If you want to put an end to dry fish, I have good news. Testing fish for doneness is really quite easy – dig in with a fork and look inside. So, check early and check often, and you are guaranteed mouthwatering fish every time.
The most important thing to remember is that the fish will continue to cook after it is off the heat, so you have to remove it before it is done to your liking. Here are some guidelines on how well to cook your fish and when to check it for doneness.
Step 1: Eye ball your fish to figure out how thick it is. No, you don’t need a ruler -- I just used it for the picture.
Step 2: Decide how well done you want your fish. Most fish taste best when they flake and are opaque. Two exceptions to this rule are tuna and the salmon family (salmon, steelhead trout and arctic char). They taste better on the rare side, when the center is still translucent.

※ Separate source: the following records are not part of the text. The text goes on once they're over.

First-principles data

Crystal, Symmetry, Case, Functional, Result, experiment
tetragonal TiTaWCo9, "P4mm, No. 99", -, GGA-PBEsol, mean atomic volume 11.2 Å³ per atom, -
hexagonal Na, "P63/mmc, No. 194", -, MACE-MPA-0 (machine-learned potential), bulk elastic modulus 8 GPa, "Na (phase not stated): bulk modulus 6.8 GPa (single crystal, 195 K, from single-crystal elastic constants)"
gamma-GaSe, R3m, -1% biaxial strain in the (0001) plane, PBE+D3(BJ), computed E_g^dir 1.021 eV, unstrained GaSe (R3m): band gap 2.0 eV
rhombohedral In6GaAs7, "R3m, No. 160", "+1% (0001) biaxial strain, out-of-plane dimension fixed", LDA, total energy per atom referenced to zero strain 2.454 meV/atom; average in-plane stress (tensile positive) 1.415 GPa, -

DFT results

Formula  Symmetry  experimental value  Functional  Static permittivity
Rb2AuBi  Cmcm, #63  -  r2SCAN+rVV10  12
Ba2TiSi2O8  P4bm, #100  static permittivity 15 (fresnoite, tetragonal, single crystal, along a, constant stress)  DFT (r2SCAN)  14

{"formula": "MnCuZn6", "sg": "P4/mmm", "xc": "r²SCAN", "total magnetic moment per atom [μB/atom]": 0.43}
{"formula": "FeTaF6", "sg": "Fm-3m", "xc": "r²SCAN+rVV10", "total magnetic moment per atom [μB/atom]": 0.38}
{"formula": "FeGaSi", "sg": "F-43m", "case": "on the lattice of FeGaGe", "xc": "HSEsol", "remark": "doubtful: the cells may be in different spin or electronic states, so their differences needn't come from the stated change", "total magnetic moment per atom [μB/atom]": 0.70}
{"formula": "CaCoOS", "sg": "Cmc21", "case": "+3% shear strain between [010] and [100]", "xc": "vdW-DF-cx", "total magnetic moment per atom [μB/atom]": 0.00}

Step 3: Estimate cooking time. Here is a rough guideline for well done fish. For translucent center, cook fish a few minutes shorter.
|High heat (Broiling, grilling, steaming, pan frying)||Moderate heat (Baking at 425, poaching)|
|Fillets||8 min. per inch of thickness||10 min. per inch of thickness|
|Steaks||10 min. per inch of thickness||12 min. per inch of thickness|
|Small whole fish|
|10 min.||14 min.|
|Medium whole fish|
|14-17 min.||20-25 min.|
Step 4: Cook the fish 2 minutes less than your estimated time, then check for doneness. You can always pop it back in the oven, but you can’t turn the clock back if you overcooked it.

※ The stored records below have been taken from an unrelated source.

compound & symmetry & theory & E$_{f}$ [eV per atom] \\
\hline
intermetallic Ti$_{2}$VFe & No. 225 & DFT-PBEsol & -0.11 \\
Y2VMoO6 & P21/c & DFT-HSE06 & -2.98 \\
HfTi$_{2}$O (hafnium titanium oxide) & No. 65 & DFT-r2SCAN & -1.55 \\
GeTeSe4 & P1 & r2SCAN+rVV10 & -0.09 \\
Mo$_{2}$Mn$_{4}$Al$_{3}$C$_{3}$ (molybdenum manganese aluminum carbide) & No. 63 & DFT-r2SCAN & -0.16 \\
NbGa$_{3}$B$_{2}$ (niobium gallium boride) & No. 156 & DFT-r2SCAN & -0.30 \\
MgMo2Se7 & P-3m1 & r2SCAN+rVV10 & -0.45 \\
intermetallic FeCo & No. 194 & DFT-r2SCAN & 0.05 \\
{"compound": "C4TaTiW2", "space_group": "No. 10", "method": "hybrid DFT (HSE06)", "density of states within about 0.2 eV of the Fermi level [states/eV per atom]": 0.263}
{"compound": "SnTe2", "space_group": "No. 140", "system": "on the lattice of PbTe2", "method": "DFT (LDA)", "density of states within about 0.2 eV of the Fermi level [states/eV per atom]": 0.221, "shear modulus (Hill average) [GPa]": 12.64, "Young's modulus (Hill average) [GPa]": 34.24, "elastic constant C11 [GPa]": 57.38, "elastic constant C12 [GPa]": 49.43, "elastic constant C13 [GPa]": 26.86}
{"compound": "Ti4CoCu3", "space_group": "I4mm", "system": "-0.8% biaxial strain in the (001) plane", "method": "hybrid DFT (HSE06)", "density of states within about 0.2 eV of the Fermi level [states/eV per atom]": 0.510, "energy relative to the unstrained cell [meV/atom]": 0.659, "mean in-plane stress, positive in tension [GPa]": -1.097}
{"compound": "AlCo2Cu2Rh", "space_group": "No. 44", "method": "hybrid DFT (HSE06)", "density of states within about 0.2 eV of the Fermi level [states/eV per atom]": 0.248, "spin polarisation near the Fermi level [%]": -8.06, "largest spin moment on one atom [μB]": 2.184}
{"compound": "Hf2Ta3N4", "space_group": "P-3m1", "method": "WC", "density of states within about 0.2 eV of the Fermi level [states/eV per atom]": 0.304}
{"compound": "CFe2RuZn", "space_group": "No. 123", "method": "DFT-PBEsol", "density of states within about 0.2 eV of the Fermi level [states/eV per atom]": 0.670, "spin polarisation near the Fermi level [%]": -48.67, "largest spin moment on one atom [μB]": 1.877, "magnetocrystalline anisotropy (positive for an easy axis) [meV/atom]": 0.239, "magnetocrystalline anisotropy per volume (positive for an easy axis) [MJ/m³]": 3.406, "orbital moment of the most magnetic element [μB]": 0.060}
{"compound": "La4PTe3", "space_group": "No. 139", "method": "DFT (r2SCAN)", "density of states within about 0.2 eV of the Fermi level [states/eV per atom]": 0.538, "energy relative to the Cmmm structure [meV/atom]": 44.01}
{"compound": "Cu3PtZn", "space_group": "No. 15", "method": "hybrid DFT (HSE06)", "density of states within about 0.2 eV of the Fermi level [states/eV per atom]": 0.238}
{"compound": "V5Se4", "space_group": "I4/m", "system": "+1.5% uniaxial strain along [100]", "method": "DFT-PBEsol", "density of states within about 0.2 eV of the Fermi level [states/eV per atom]": 0.707, "energy relative to the unstrained cell [meV/atom]": 1.217, "uniaxial stress, positive in tension [GPa]": 1.884}
{"compound": "C2FeY", "space_group": "No. 129", "system": "on the lattice of LuFeC2", "method": "hybrid DFT (HSE06)", "density of states within about 0.2 eV of the Fermi level [states/eV per atom]": 0.287, "spin polarisation near the Fermi level [%]": 8.66, "largest spin moment on one atom [μB]": 2.041}
{"compound": "C4HfTi3", "space_group": "No. 47", "method": "DFT (LDA)", "density of states within about 0.2 eV of the Fermi level [states/eV per atom]": 0.291}
{"compound": "Cu3Au-type Pt3Ti", "system": "+1% uniaxial strain along [001]", "method": "DFT-PBEsol", "remark": "doubtful", "density of states within about 0.2 eV of the Fermi level [states/eV per atom]": 0.455}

Step 5: Check the fish for doneness by separating its flakes with a fork. Remember that the fish will continue to cook for another 5 minutes once it’s off the heat, so you want it to be slightly underdone when you take it off the heat.
Fish right off the heat
Fish after 5 minutes of resting
Fish Doneness FAQ
Q: Some parts of my fish are thicker than others. How do I estimate the thickness?A: Always measure your fillet or whole fish in the thickest part.
Q: Which part of the fish should I peek into when I test for doneness?
A: The thickest part.
Q: I can separate the flakes with a fork, but the fish looks wet inside. Is it undercooked?
A: If you can separate the flakes, your fish is cooked. Wet is good – it means it’s juicy.
Q: Is it safe to eat fish if the center is translucent?A: It is safe to eat salt water fish (such as salmon and tuna) with translucent center since they are not prone to parasites. But fresh water fish should be completely cooked through.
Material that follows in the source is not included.